Excerpt: Begin

2018 is promising to be far more consequential than your average midterm election year. A number of landmark Supreme Court and state court decisions could literally transform parts of the country’s political landscape. Beginning with Gill v Whitford, the case heard by the Supreme Court last October alleging that the state of Wisconsin’s legislative districting plan diluted the votes of Wisconsin Democrats, and a similar suit brought by Maryland Republicans, along with districting plans recently thrown out in North Carolina and Pennsylvania, the practice of extreme partisan gerrymandering is now being challenged on multiple fronts.
Unfortunately, while few plans (Pennsylvania is an important exception) will likely be redrawn in time for state primaries, the Supreme Court’s opinions in Gill and Benisek (Maryland), expected in June, will keep the issue salient throughout Congressional campaigns, regardless of the outcome. In an era characterized as “post-truth,” with claims of “fake news” polluting our discourse, there is something redemptive to following this legal and scientific debate. Arguably the two strongest truth-generating discourses of our civilization, science and the law, are intersecting on this question of how to fairly map out areas for electoral conflict. It reminds us of just how precious truth is to this whole civilizing project.

Excerpt: End

## Work required
Decide whether each of these statements agrees with the text on partisan gerrymandering. For each one, answer yes or no and quote the exact words of the text that decide it. (a) The Supreme Court heard Gill v Whitford in June. (b) The similar suit was brought by Maryland Republicans. (c) Most of the plans will likely be redrawn in time for state primaries.

Supplied information: Begin

Simulation summary

The (11-20) surface of W2CO in P3m1 (8.8 Å film) was studied in DFT-PBEsol, where its work function equals 4.62 eV. In the lab, In (I4/mmm) shows a work function of 4.1 eV (approximate). face-centered tetragonal In(100) (slab thickness = 7.7 Å) was studied in DFT-PBEsol, where its work function equals 3.96 eV. Within DFT (LDA), the (001) surface of CdAl5 in P2/m (14.4 Å film) is found to have a work function of 4.21 eV. hexagonal Bi1 Mn1(11-20) in P6_3/mmc, #194 (slab thickness = 4.2 Å) was studied in WC, where its work function equals 4.22 eV. Within DFT-PBE, orthorhombic Au1 Cu1 Sn2(010) in Imm2, #44 (slab thickness = 10.5 Å) is found to have a work function of 4.50 eV. Within DFT-PBEsol, monoclinic Nb1 Si4 W1(100) in C2/m, #12 (slab thickness = 4.0 Å) is found to have a work function of 4.39 eV. In experiments on O2 V1 (P21/c), the work function is 4.81 eV. Within DFT-PBE, orthorhombic O2 V1(010) in Pnma, #62 (slab thickness = 5.8 Å) (remark: doubtful) is found to have a work function of 4.83 eV. When CoSi2 (Fm-3m) is measured, the work function is 4.55 eV (polycrystal). Within revPBE, fluorite-type CoSi2(110) (slab thickness = 9.4 Å) is found to have a work function of 4.78 eV. rhombohedral Ag1 Au1(10-11) in R-3m, #166 (slab thickness = 7.5 Å) was studied in DFT-PBEsol, where its work function equals 4.77 eV. L12 Zr3Al(111) (slab thickness = 7.5 Å) was studied in DFT-PBEsol, where its work function equals 4.12 eV. orthorhombic Re1 Ta1(100) in Cmmm, #65 (slab thickness = 11.0 Å) was studied in r2SCAN+SOC, where its work function equals 4.02 eV. A (110)-cut slab of Co1 Fe1 (approximately 10 Å thick) was studied in WC, where its work function equals 4.95 eV.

Supplied information: End

## Solution for this task
(a) No: "the case heard by the Supreme Court last October".
(b) Yes: "a similar suit brought by Maryland Republicans".
(c) No: "few plans (Pennsylvania is an important exception) will likely be redrawn in time for state primaries".